Arizona immigration law sponsor Russell Pearce thrusts state into political storm

Lawmaker gains momentum despite criticism, obstacles

The Arizona Republic/June 6, 2010

Nothing stops Russell Pearce.

Not a heart attack. Not a stroke. Not a bullet in the chest.

And most certainly not the criticism from opponents who have long accused him of putting politics ahead of facts, pushing too hard and cooperating too little.

Arizona's foremost foe of illegal immigration is a 62-year-old former lawman whose barrel-chested build and single-minded determination evoke images of the rodeo bulls he rode as a youth.

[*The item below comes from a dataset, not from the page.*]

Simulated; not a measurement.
{"formula": "Hf2AlN", "space_group": "P6_3/mmc", "property": "Raman spectrum", "method": {"name": "harmonic modes at Γ, from force constants by perturbation theory in r²SCAN", "program": "The DFT code, with our own scripts for the modes and their symmetries", "known_error": "In our tests on 8 metals, half of 23 measured Raman lines were met within 2.1%, but three were 13 to 15% off."}, "notes": ["The lines' areas aren't calculated.", "The k-points can move a metal's low modes far: in our tests a denser mesh raised one by half in one metal, and made a large imaginary one real in another.", "The values leave out spin–orbit coupling."], "caution": "Some of these results are doubtful; see the notes after them.", "values": {"lines_allowed_by_symmetry": 4, "strongest_line_cm-1": null, "strongest_line_percent_of_area": null, "strongest_line_efficiency_1e-9_per_cm_per_sr": null, "total_efficiency_1e-9_per_cm_per_sr": null, "lines": [{"frequency_cm-1": 101, "symmetry": "E2g", "kinetic_energy_and_motion": "Hf 91%"}, {"frequency_cm-1": 115, "symmetry": "E1g", "kinetic_energy_and_motion": "Hf 100%"}, {"frequency_cm-1": 185, "symmetry": "E2g", "kinetic_energy_and_motion": "Al 91%"}, {"frequency_cm-1": 186, "symmetry": "A1g", "kinetic_energy_and_motion": "Hf 100%"}], "optical_modes_by_where_symmetry_allows_them": {"Raman": "A1g + E1g + 2E2g", "infrared": "2A2u + 2E1u", "neither Raman nor infrared": "2B1g + 2B2u + 2E2u"}}, "structure": {"cell": {"a": 3.184, "c": 14.238}, "sites": [["Hf", "4f", "1/3", "2/3", 0.5897], ["Al", "2c", "1/3", "2/3", 0.25], ["N", "2a", 0, 0, 0]], "relaxed_in": "r²SCAN", "starting_structure": "a calculated one from the Alexandria database"}, "ground_state": {"method": "r²SCAN", "program": "dft", "energy_above_hull_meV_per_atom": 34, "magnetic_order": "none"}, "notes_on_the_results": {"notes": ["In r²SCAN the crystal has no gap, so any laser would be in resonance.", "A separate calculation of its harmonic spectrum, by frozen waves, found no imaginary mode at its own wavevectors."]}, "run_times": {"this_property": ["r²SCAN DFPT Γ-point phonons with their ground state (8 atoms, 1,024 k-points): 7.7 min on 16 vCPUs (Intel Xeon)."]}}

That iron will springs from a poverty-stricken Mesa childhood and an almost messianic conviction as to the rightness of his cause. It was the driving force behind passage of Senate Bill 1070, which has stirred America's fiercest immigration debate in decades.

Even before SB 1070, Pearce had become one of the most polarizing political figures in Arizona history. Critics have called him short-sighted, intractable, even racist - a charge he vehemently denies.

But Pearce also has steadfast supporters. He has never lost an election, and polls show widespread public backing for the new immigration law.

Pearce sees his battle against illegal immigration as crucial to the defense of America's rule of law and way of life.

If he has his way, SB 1070 will be far from his last act on Arizona's political stage. And Russell Pearce almost always gets his way.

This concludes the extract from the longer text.